▶ Goal of the exercise:
For this exercise, print the records below verbatim.

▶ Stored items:
-------------------------

Computed values

1. chromium(IV) oxide (I4̄2d, No. 122): r2SCAN+U cell volume per atom 17 A^3/atom; vs lab value: CrO2 (P42/mnm): volume 9.50 Å³/atom (diffraction)
2. Lu2ThS4 (Cmmm): r2SCAN meta-GGA cell volume per atom 23 A^3/atom
3. Ag₂Sr₄C₆Se₅ (P321, No. 150): r2SCAN meta-GGA cell volume per atom 21 A^3/atom
4. anhydrous cadmium sulfate (Cmcm, No. 63): r2SCAN meta-GGA cell volume per atom 13 A^3/atom; vs lab value: CdSO4 (Pmn21): volume 12.12 Å³/atom (diffraction)
5. IrBa₂H₅ (Pmn2₁, No. 31): r2SCAN meta-GGA cell volume per atom 16 A^3/atom
6. CuSi4P3 (Cc): r2SCAN meta-GGA cell volume per atom 18 A^3/atom
7. BiTl₅O₄ (P1, No. 1), no spin: r2SCAN meta-GGA cell volume per atom 24 A^3/atom
8. half-Heusler SnPtTh: r2SCAN+rVV10 cell volume per atom 26 A^3/atom
9. NbLaBa₂O₆ (I4/m, No. 87): r2SCAN meta-GGA cell volume per atom 16 A^3/atom; vs lab value: NbLaBa2O6 (C2/m): volume 16.10 Å³/atom (diffraction)
10. Co₈O₁₇P₄Cl₃ (P1, No. 1): r2SCAN+U cell volume per atom 13 A^3/atom
11. MgBiF₇ (Imma, No. 74): r2SCAN meta-GGA cell volume per atom 16 A^3/atom
12. InMgKSb₂ (I4̄m2, No. 119): r2SCAN+rVV10 cell volume per atom 32 A^3/atom
13. Pt₂Pd₃RhSi₃ (Amm2, No. 38): DFT (PBE) cell volume per atom 15 A^3/atom
14. CsV3Bi4Se (P6/mmm): r2SCAN meta-GGA cell volume per atom 30 A^3/atom
15. SrNaP (P6̄2m, No. 189): HSEsol cell volume per atom 25 A^3/atom
16. Mn₄Cu₂Se₅ (Cm, No. 8): r2SCAN meta-GGA cell volume per atom 23 A^3/atom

-------------------------

▶ Exercise solution:
Computed values

1. chromium(IV) oxide (I4̄2d, No. 122): r2SCAN+U cell volume per atom 17 A^3/atom; vs lab value: CrO2 (P42/mnm): volume 9.50 Å³/atom (diffraction)
2. Lu2ThS4 (Cmmm): r2SCAN meta-GGA cell volume per atom 23 A^3/atom
3. Ag₂Sr₄C₆Se₅ (P321, No. 150): r2SCAN meta-GGA cell volume per atom 21 A^3/atom
4. anhydrous cadmium sulfate (Cmcm, No. 63): r2SCAN meta-GGA cell volume per atom 13 A^3/atom; vs lab value: CdSO4 (Pmn21): volume 12.12 Å³/atom (diffraction)
5. IrBa₂H₅ (Pmn2₁, No. 31): r2SCAN meta-GGA cell volume per atom 16 A^3/atom
6. CuSi4P3 (Cc): r2SCAN meta-GGA cell volume per atom 18 A^3/atom
7. BiTl₅O₄ (P1, No. 1), no spin: r2SCAN meta-GGA cell volume per atom 24 A^3/atom
8. half-Heusler SnPtTh: r2SCAN+rVV10 cell volume per atom 26 A^3/atom
9. NbLaBa₂O₆ (I4/m, No. 87): r2SCAN meta-GGA cell volume per atom 16 A^3/atom; vs lab value: NbLaBa2O6 (C2/m): volume 16.10 Å³/atom (diffraction)
10. Co₈O₁₇P₄Cl₃ (P1, No. 1): r2SCAN+U cell volume per atom 13 A^3/atom
11. MgBiF₇ (Imma, No. 74): r2SCAN meta-GGA cell volume per atom 16 A^3/atom
12. InMgKSb₂ (I4̄m2, No. 119): r2SCAN+rVV10 cell volume per atom 32 A^3/atom
13. Pt₂Pd₃RhSi₃ (Amm2, No. 38): DFT (PBE) cell volume per atom 15 A^3/atom
14. CsV3Bi4Se (P6/mmm): r2SCAN meta-GGA cell volume per atom 30 A^3/atom
15. SrNaP (P6̄2m, No. 189): HSEsol cell volume per atom 25 A^3/atom
16. Mn₄Cu₂Se₅ (Cm, No. 8): r2SCAN meta-GGA cell volume per atom 23 A^3/atom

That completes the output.